STAFF at a newly opened supermarket have been left jobless at Christmas after it laid off workers without warning.

Asco Supermarket, on Sankey Street, told 12 employees the bad news less than two weeks after the store opened its doors, because it had employed too many people.

Mandy Richardson’s 17-year-old daughter Charlotte, of Statham Avenue, was one of those who was let go by the company.

She said: “I’m devastated, it’s the first job she’s managed to get and it’s Christmas. I feel so sorry for her.

“They said there’s no hours for them, go home. She was told at 11.15am on Tuesday and then she was escorted off the premises and had to get a taxi back home.”

Others had left jobs with different companies to work for Asco and now face with the prospect of no job at Christmas.

An ex-worker who did not want to be named added: “None of us expected it. They said ‘that is it, there’s going to be no more work for you’.

“I’m out of work and it’s a very hard time of the year with it being Christmas it makes it so much harder.

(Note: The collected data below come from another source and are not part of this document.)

Neural-network predictions for materials that may not exist (not simulated directly):

We ran ML-r²SCAN+rVV10 on HfW₂(100) (Fd-3m)/BeS(110) (F-43m) (remark: this method failed a lab check) and found that its interfacial work of separation is 2.16 J m⁻².
We ran ML-r²SCAN+rVV10 on Hf₅Ge₃(10-10) (P6₃/mcm)/NaInSe₂(10-14) (R-3m) (remark: this method failed a lab check) and found that its interfacial work of separation is 2.15 J m⁻².
When Fm-3m ThO2(110) on I4/mmm Ba2ZrO4(001) is calculated with ML-r²SCAN+rVV10 (remark: this method failed a lab check), the interfacial work of separation is 1.34 J m⁻².
When I4/mcm W5Si3(100) on P63mc CdSe(10-10) is calculated with ML-r²SCAN+rVV10 (remark: this method failed a lab check), the interfacial work of separation is 1.45 J m⁻².
We ran ML-r²SCAN+rVV10 on Im-3m V(110) on I4/mmm SnF4(001) (remark: this method failed a lab check) and found that its interfacial work of separation is 2.97 J m⁻².
We ran ML-r²SCAN+rVV10 on K₃As(10-10) (P6₃/mmc)/TiSi(001) (Pnma) (remark: this method failed a lab check) and found that its interfacial work of separation is 0.89 J m⁻².
We ran ML-r²SCAN+rVV10 on Fm-3m TaC(100) on P-6m2 LiPd(0001), fit 3 (remark: this method failed a lab check) and found that its interfacial work of separation is 2.50 J m⁻².
When ScAs(100) (Fm-3m)/B₆P(0001) (R-3m) is calculated with ML-r²SCAN+rVV10 (remark: this method failed a lab check), the interfacial work of separation is 2.11 J m⁻².
When SiS₂(010) (Ibam)/FeSi(110) (P2₁3) is calculated with ML-r²SCAN+rVV10 (remark: this method failed a lab check), the interfacial work of separation is 0.56 J m⁻².
When Fm-3m ZrN(100) on Pnma Nb2C(011) is calculated with ML-r²SCAN+rVV10 (remark: this method failed a lab check), the interfacial work of separation is 2.82 J m⁻².
When PrH₂(111) (Fm-3m)/KCuO₂(010) (Cmcm) is calculated with ML-r²SCAN+rVV10 (remark: this method failed a lab check), the interfacial work of separation is 0.83 J m⁻².
When Fe(100) (Im-3m)/P₂O₅(001) (P2₁/m) is calculated with ML-r²SCAN+rVV10 (remark: this method failed a lab check), the interfacial work of separation is 0.45 J m⁻².
We ran ML-r²SCAN+rVV10 on Al(110) (Fm-3m)/CdTe(100) (F-43m) (remark: this method failed a lab check) and found that its interfacial work of separation is 0.74 J m⁻².
When P-3m1 TiSe2(0001) on R-3m CuAlO2(01-12) is calculated with ML-r²SCAN+rVV10 (remark: this method failed a lab check), the interfacial work of separation is 0.47 J m⁻².
We ran ML-r²SCAN+rVV10 on Mo₂C(101) (Pbcn)/GeO₂(10-11) (P3₁21) (remark: this method failed a lab check) and found that its interfacial work of separation is 2.81 J m⁻².
When P63mc CdS(10-10) on I-4 ZnIn2Se4(001), fit 2 is calculated with ML-r²SCAN+rVV10 (remark: this method failed a lab check), the interfacial work of separation is 0.72 J m⁻².
When YP(100) (Fm-3m)/Bi₂O₂S(110) (Pnnm) is calculated with ML-r²SCAN+rVV10 (remark: this method failed a lab check), the interfacial work of separation is 0.69 J m⁻².
When Fm-3m Ar(111) on Pna21 ZnCl2(010) is calculated with ML-r²SCAN+rVV10 (remark: this method failed a lab check), the interfacial work of separation is 0.12 J m⁻².
We ran ML-r²SCAN+rVV10 on RuO₂(100) (P4₂/mnm)/Si₂N₂O(100) (Cmc2₁), fit 3 (remark: this method failed a lab check) and found that its interfacial work of separation is 3.21 J m⁻².
We ran ML-r²SCAN+rVV10 on C2/c LiTa3O8(010) on Cmcm Ta3N5(001) (remark: this method failed a lab check) and found that its interfacial work of separation is 1.82 J m⁻².
We ran ML-r²SCAN+rVV10 on K₂MgH₄(001) (I4/mmm)/MgO(100) (Fm-3m) (remark: this method failed a lab check) and found that its interfacial work of separation is 0.39 J m⁻².
We ran ML-r²SCAN+rVV10 on Zr₂Se(100) (Pnnm)/SiGe(110) (F-43m) (remark: this method failed a lab check) and found that its interfacial work of separation is 2.27 J m⁻².
We ran ML-r²SCAN+rVV10 on Cr₃Si(111) (Pm-3n)/PdCoO₂(01-12) (R-3m) (remark: this method failed a lab check) and found that its interfacial work of separation is 3.38 J m⁻².
We ran ML-r²SCAN+rVV10 on P-4m2 Si3Ge(110) [diamond structure (100)] on P21/c Ca3WO6(001) (remark: this method failed a lab check) and found that its interfacial work of separation is 1.74 J m⁻².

Everybody was really upset to be going.

“Quite a few people had given up jobs to work there. They did say ‘we are really sorry for having to let you go’.”

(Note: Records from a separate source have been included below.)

A fitted model's guesses for real and hypothetical materials (not simulated directly).

formula & functional & remark & effective workfunction Φ$_{eff}$ [eV] \\
\hline
largely disordered PtY electrode on amorphous SiO$_2$ & ML-r2SCAN & a learned potential made the glass; this method failed a lab check & 3.20 \\
La$_3$Tl electrode on amorphous Al$_2$O$_3$ & ML-r2SCAN & a learned potential made the glass; this method failed a lab check & 3.39 \\
largely disordered CdTc electrode on amorphous ZrO$_2$, with 4.5 interfacial O atoms per nm² & ML-r2SCAN & a learned potential made the glass; this method failed a lab check & 4.53 \\
BeGa on amorphous ZrO2 & ML-r2SCAN & a learned potential made the glass; this method failed a lab check & 3.74 \\
Ni$_3$Be electrode on amorphous SiO$_2$ & ML-r2SCAN & a learned potential made the glass; this method failed a lab check & 4.40 \\
crystalline Nb3Ir on amorphous HfO2 with 2 O/nm² between them & ML-r2SCAN & a learned potential made the glass; this method failed a lab check & 3.99 \\
HfTl electrode on amorphous HfO$_2$ & ML-r2SCAN & a learned potential made the glass; this method failed a lab check & 3.60 \\
PdZr electrode on amorphous Al$_2$O$_3$ & ML-r2SCAN & a learned potential made the glass; this method failed a lab check & 3.87 \\
Ag$_3$Nb electrode on amorphous HfO$_2$ & ML-r2SCAN & a learned potential made the glass; this method failed a lab check & 3.95 \\
crystalline ZrC electrode on amorphous ZrO$_2$ & ML-r2SCAN & a learned potential made the glass; this method failed a lab check & 4.39 \\
crystalline Mo3WN4 on amorphous ZrO2 & ML-r2SCAN & a learned potential made the glass; this method failed a lab check & 3.99 \\
Sb$_3$Au electrode on amorphous ZrO$_2$ & ML-r2SCAN & a learned potential made the glass; this method failed a lab check & 4.59 \\
crystalline Ir$_3$TiN$_4$ electrode on amorphous HfO$_2$ & ML-r2SCAN & a learned potential made the glass; this method failed a lab check & 4.50 \\
Sc$_3$Ru electrode on amorphous HfO$_2$ & ML-r2SCAN & a learned potential made the glass; this method failed a lab check & 3.33 \\
crystalline Pt3Rh on amorphous ZrO2 with 2 O/nm² between them & ML-r2SCAN & a learned potential made the glass; this method failed a lab check & 5.53 \\
HfNb on amorphous ZrO2 with 7 O/nm² between them & ML-r2SCAN & a learned potential made the glass; this method failed a lab check & 3.63 \\
CaIr on amorphous ZrO2 & ML-r2SCAN & a learned potential made the glass; this method failed a lab check & 3.59 \\
Pt$_3$Pb electrode on amorphous ZrO$_2$ & ML-r2SCAN & a learned potential made the glass; this method failed a lab check & 4.68 \\
largely disordered Nb$_3$W electrode on amorphous HfO$_2$, with 7 interfacial O atoms per nm² & ML-r2SCAN & a learned potential made the glass; this method failed a lab check & 4.14 \\
Ir$_3$Sb electrode on amorphous HfO$_2$ & ML-r2SCAN & a learned potential made the glass; this method failed a lab check & 4.75 \\
Al$_3$W electrode on amorphous Al$_2$O$_3$, with 2 interfacial O atoms per nm² & ML-r2SCAN & a learned potential made the glass; this method failed a lab check & 3.81 \\
crystalline Ag$_3$Ti electrode on amorphous ZrO$_2$ & ML-r2SCAN & a learned potential made the glass; this method failed a lab check & 3.83 \\
GaLa electrode on amorphous SiO$_2$ & ML-r2SCAN & a learned potential made the glass; this method failed a lab check & 3.06 \\
ZrSi3 on amorphous HfO2 with 2 O/nm² between them & ML-r2SCAN & a learned potential made the glass; this method failed a lab check & 3.88 \\
Zn3Pt on amorphous Al2O3 & ML-r2SCAN & a learned potential made the glass; this method failed a lab check & 3.91 \\
Rh3Zr on amorphous ZrO2 & ML-r2SCAN & a learned potential made the glass; this method failed a lab check & 4.37 \\
ReSi electrode on amorphous Al$_2$O$_3$, with 4.5 interfacial O atoms per nm² & ML-r2SCAN & a learned potential made the glass; this method failed a lab check & 4.61 \\
BiV electrode on amorphous ZrO$_2$ & ML-r2SCAN & a learned potential made the glass; this method failed a lab check & 4.25 \\
Be3Sr on amorphous HfSiO4 with 2 O/nm² between them & ML-r2SCAN & a learned potential made the glass; this method failed a lab check & 3.69 \\
crystalline PtVN$_2$ electrode on amorphous ZrO$_2$, with 2 interfacial O atoms per nm² & ML-r2SCAN & a learned potential made the glass; this method failed a lab check & 4.54 \\
Re$_3$Al electrode on amorphous HfO$_2$ & ML-r2SCAN & a learned potential made the glass; this method failed a lab check & 3.81 \\
crystalline Ni$_3$Ti electrode on amorphous ZrO$_2$ & ML-r2SCAN & a learned potential made the glass; this method failed a lab check & 3.95 \\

The company had initially taken on 65 members of staff for the store opening and helped many people like Charlotte find work for the first time.

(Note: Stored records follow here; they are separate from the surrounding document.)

Values estimated by a neural network for materials that may not exist.

an ML model of a dielectric-dependent hybrid+SOC gives CaSnO3/SrSn0.5Ti0.5O3 on SrTiO3(001) (remark: this method failed a lab check) an electron barrier from the first layer into the second of 0.6 eV.
ML-r²SCAN gives the (001) surface plane of BaAlGeH (space group P4/nmm, #129) a surface energy of 0.5 J/m².
ML-r2SCAN+rVV10 predicts that Nb₂O₅-PbO-TiO₂-In₂O₃ glass (28.6 mol% PbO, 12.7 mol% TiO₂ and 3.2 mol% In₂O₃, balance Nb₂O₅) (remark: a learned potential made the glass) has a Young's modulus of 60 GPa.
ML-HSE gives MgZn₂O₃ (space group Cmc2₁, #36) a predicted band gap of 3.5 eV.
ML-r²SCAN gives LaNi₂Au₃Sb₄ (space group P2₁/m, #11) a predicted band gap of 0.0 eV.
ML-r²SCAN gives the (110) surface plane of BaYPd₁₀ (space group Pmmm, #47) a work function of 3.7 eV.
ML-r2SCAN+rVV10 with HSE06 band edges predicts that germanium-site palladium in ordered GeTe₀.₅Se₀.₅ (space group R3m, #160) (in the growth that favours it most) (remark: further charges may be stable) has a formation energy with Fermi level in mid gap of 0.4 eV.
ML-r²SCAN predicts that Sc₆Se₅S (space group C2/m, #12) has a bulk modulus of 86 GPa.
ML-r²SCAN gives the Al₂O₃–crystalline TiVC₂ interface (remark: a learned potential made the glass; this method failed a lab check) an effective work function of 4.2 eV.
ML-r2SCAN+rVV10 gives the (100) surface plane of Ba₄Sc₂Te₂Se₅ (space group P4/mbm, #127) an ionization energy of 4.7 eV.
ML-r²SCAN gives a neutral vacancy on the nitrogen sublattice in NSn (space group Pnma, #62) (N-rich) a formation energy of 0.4 eV.
an ML model of the study of a defect (r2SCAN, against HSE06's band edges) gives a hydrogen interstitial defect in AgNiVO₄ (space group P4₁22, #91) (remark: further charges may be stable) a defect's formation energy in mid-gap, under the growth that favours it of 0.8 eV.
ML-r²SCAN gives Sc3MgAg (space group Cmcm) a bulk modulus of 63 GPa.
ML-r²SCAN gives the (102) surface of Ru2WSi (space group P4/mmm) a work function of 4.9 eV.
ML-HSE predicts that F vacancy in Ba(AsF6)2 (space group P1) (remark: further charges may be stable) has a transition level above valence band (+1/0) of 4.6 eV.
ML-r2SCAN+rVV10 with HSE06 band edges gives Fm3̄m Mg₂Sn(111)/Fm3̄m LiI(100) a valence offset (film less substrate) of 3.4 eV.
ML-HSE gives the (110) surface plane of Y₂WO₄(TeO₃)₂ (space group Cmmm, #65) (from the bulk band edges) an ionization energy of 7.4 eV.
ML-r2SCAN+rVV10 with HSE06 band edges predicts that the YAlO₃(001)–Na(110) interface has an electron barrier of 2.6 eV.
ML-r²SCAN predicts that Cs₁₅Ti₅VSn₃Sb₁₄ (space group Cmmm, #65) has a predicted band gap of 0.6 eV.
ML-r2SCAN+rVV10 gives Li4CdBi3 (space group P4/mmm) a predicted band gap of 0.0 eV.
ML-r²SCAN predicts that Ge₃Pd₅Pt₄ (space group P3₂21, #154) has a shear modulus of 43 GPa.
ML-r2SCAN+rVV10 gives amorphous Si61N32P4Al3 oxynitride with 39% N (remark: a learned potential made the glass) a formation energy of -1.8 eV/atom.
ML-r2SCAN+rVV10 with HSE06 band edges gives R3̄m Sb₂Te₂Se(0001)/I4₁/amd TiO₂(112) a valence offset (film less substrate) of 3.4 eV.
ML-r²SCAN predicts that Tl₂GeTeO₆ (space group P3̄1c, #163) has a shear modulus of 21 GPa.
ML-r²SCAN gives Ta₂O₅-Y₂O₃-ZrO₂ glass (27.4 mol% Y₂O₃ and 23 mol% ZrO₂, balance Ta₂O₅) (remark: a learned potential made the glass) a static dielectric constant of 20.
ML-r²SCAN gives PtAg₃Zn₄ (space group Immm, #71) a predicted band gap of 0.0 eV.
ML-r²SCAN predicts that CaSn₃ on an AlAs(110) substrate has an interface energy of 0.2 J/m².
ML-r²SCAN predicts that the (110) surface plane of MgWO₄ (space group C2, #5) has a surface energy of 0.7 J/m².
ML-r2SCAN+rVV10 with HSE06 band edges gives Cu(001) on LaGaO3(100) (orthorhombic perovskite structure) an electron barrier of 2.0 eV.
ML-HSE predicts that amorphous Ge31As34S35 (remark: a learned potential made the glass) has a predicted gap without tail states of 1.9 eV.
ML-r2SCAN with HSE06's shift predicts that amorphous Ta55Zn45 oxide (remark: a learned potential made the glass; this method failed a lab check) has a predicted Tauc gap of 4.7 eV.
ML-r²SCAN gives Sb and Ba on each other's sites in Ba3CuSb2O9 (space group Cc) (charge: 0) an energy to exchange two nearby atoms of 4.0 eV.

“With her first pay cheque the first thing she bought was a Nintendo Wii for her eight-year-old sister,” said her mum.

“I think they have gone about it the wrong way.”

Asco has said that with plans to open branches in St Helens and Runcorn it would turn to the 12 members of staff it has had to let go to help fill those stores.

Dave Laney, operations manager at Asco, said: “When I open other stores in the vicinity the first people I’m going to call on is the people we have trained up.

“I’m more disappointed than anybody that we found ourselves in this situation where we have over-employed and we have had to make some hard decisions.”